I was not a spring chicken and by this time I thought I knew what relationships were all about. Equality and respect from both sides. I was mistaken. There was something not right about our relationship from the start, but I stuck with it, because I am an optimistic kind of person and thought things can only get better. It didn't, it got worse. 

The person I chose to spend the rest of my life with turned out to be a control freak. Once I realised I gave him the benefit of the doubt and did everything I could to make it work. The faithful girlfriend who was always going to be there for him, always support him, and always love him excluding all others. I made that promise. 

Two years into it was a turning point. He questioned my every move. I realised that they weren't just questions, but a full blow interrogation of what had I been doing on that day. He demanded to know who I had been talking to, and what had been said. We worked at the same company so we knew the same people. He even started spying on me, admitting that he had seen me talking to someone, then asking me if I was chatting him up. 

I still went along with it because I thought he might have confidence issues and a low self esteem. I thought if I reassured him that he was the only one for me, the interrogation might stop and he might start to relax. But no, it didn't it only got worse as his demands became more frequent. He needed to know he could control me. 

Something had to change, and I had to change it. I had to admit that this relationship was going nowhere. I told him I never wanted to see him again. It all comes back to the saying that you can't change how someone is behaving, but you can change how you deal with it. 

He pestered me for a while with phone calls and wouldn't let go. I was on the verge of reporting him to the police. Eventually they fizzled out. Thank goodness I managed to untangle myself from that mess and get out.  

A headline caught my attention this morning which brought this all back to me. 

Get out of our lives you authoritarian little control freaks.

Grow up. Stop treating us like children who need to be sheltered. Stop telling us all things need to be banned for our own good. Get out of our lives you authoritarian little control freaks.

Thanks for popping in. Catch ya later. Toodle pip.   ilona

EDIT 

As this post is approaching 1000 views I will add this part 2 rather than starting another one. Thank you to those who have shared their personal stories of how they coped with being controlled within their relationships. 

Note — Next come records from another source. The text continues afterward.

crystal & space group & system & method & remark & result \\
\hline
glassy Al$_{0.8}$La$_{0.15}$Mg$_{0.05}$O$_{1.475}$ & - & - & ML-r²SCAN & a learned potential made the glass & energy of formation -3.2 eV/atom \\
Bi$_{4}$O$_{4}$Se$_{3}$ & Amm2 & - & ML-HSE06 & - & ε$_{∞}$ 10 \\
1L-MoSi$_{2}$N$_{4}$/Ru(0001) interface & - & - & ML-r²SCAN+rVV10 with HSE06 band edges & this method failed a lab check & Schottky barrier height for electrons 0.3 eV \\
glassy Ba$_{0.16}$Ge$_{0.25}$Se$_{0.59}$ & - & - & ML-r²SCAN+rVV10 & a learned potential made the glass & elastic modulus (E) 22 GPa \\
Mo(110)/BaO-terminated BaZrO$_{3}$(001) & - & - & ML-r²SCAN+rVV10 with HSE06 band edges & - & Schottky barrier height for electrons 1.0 eV \\
Sr3Ta6VFeReO10 & P-3m1, No. 164 & - & ML-HSE06 & - & predicted energy band gap 0.0 eV \\
LuYMgSnO6 & P21 & Mg migration by the interstitial mechanism, charge: 2, path: the easiest & ML-r²SCAN on a learned potential's paths & - & E$_{mig}$ 1.1 eV \\
YFeO$_{3}$(100) [Pnma]/CuInS$_{2}$(101) [I-42d] heterointerface & - & - & ML-r²SCAN+rVV10 with HSE06 band edges & - & E$_{v}$(YFeO$_{3}$) - E$_{v}$(CuInS$_{2}$) -1.9 eV \\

There are many ways of controlling behaviour that can happen at any time, and in any situation. As I see it, most people don't know they are being controlled, because it starts right from the time we are born. We go along with whatever is asked of us, because we are too young to question what we are being told. We are programmed by our parents, our teachers, our relatives, and our employers. That is how we learn what life is about. 

The world evolves and most of us are swept along with it. Some will rebel early when instinct tells them that something is not right. Some will never rebel at all, and are happy to continue with the life that is mapped out for them, without question. Everyone is different. That's a well worn phrase that has been said many times before. 

I broke away from my family at the age of 18, when I decided I could find my own way in life. Other family members still live close together for whatever reason, it is their choice. 

So why am I wittering on about controlling behaviour? Because I see it happening everywhere. At this moment in time fear is the perfect tool to get people to behave, to comply, and to follow a path towards globalisation. You can see it all around. We are being steered, we are being bullied, we are being coerced into believing that someone else's plan for the planet is the right path to take. 

It's no secret any more, it's all coming out into the open. If you want to know what is going on you have the means to find out at your finger tips. If you don't then that's fine. Carry on as you are.   

Control freaks are everywhere. They are in the government because they want your vote, it gives them a nice home and a nice income. Those who are controlling are usually those with the most money. They prey on the weak and can buy anything they like. They call the shots and will not stop their campaign until the opposition is broken. 

You and me have to be strong. Control is not only about a rotten husband, or wife, or partner. It goes far wider than that. It is about power. Some of the richest people on earth exercising their control over the masses. Go deep down the rabbit holes my friends, and be ready for what is coming up. Watch, listen, observe, digest, then make your own plans. 

I remember this saying. . . . . 

If you don't have a plan for the rest of your life, then someone else does.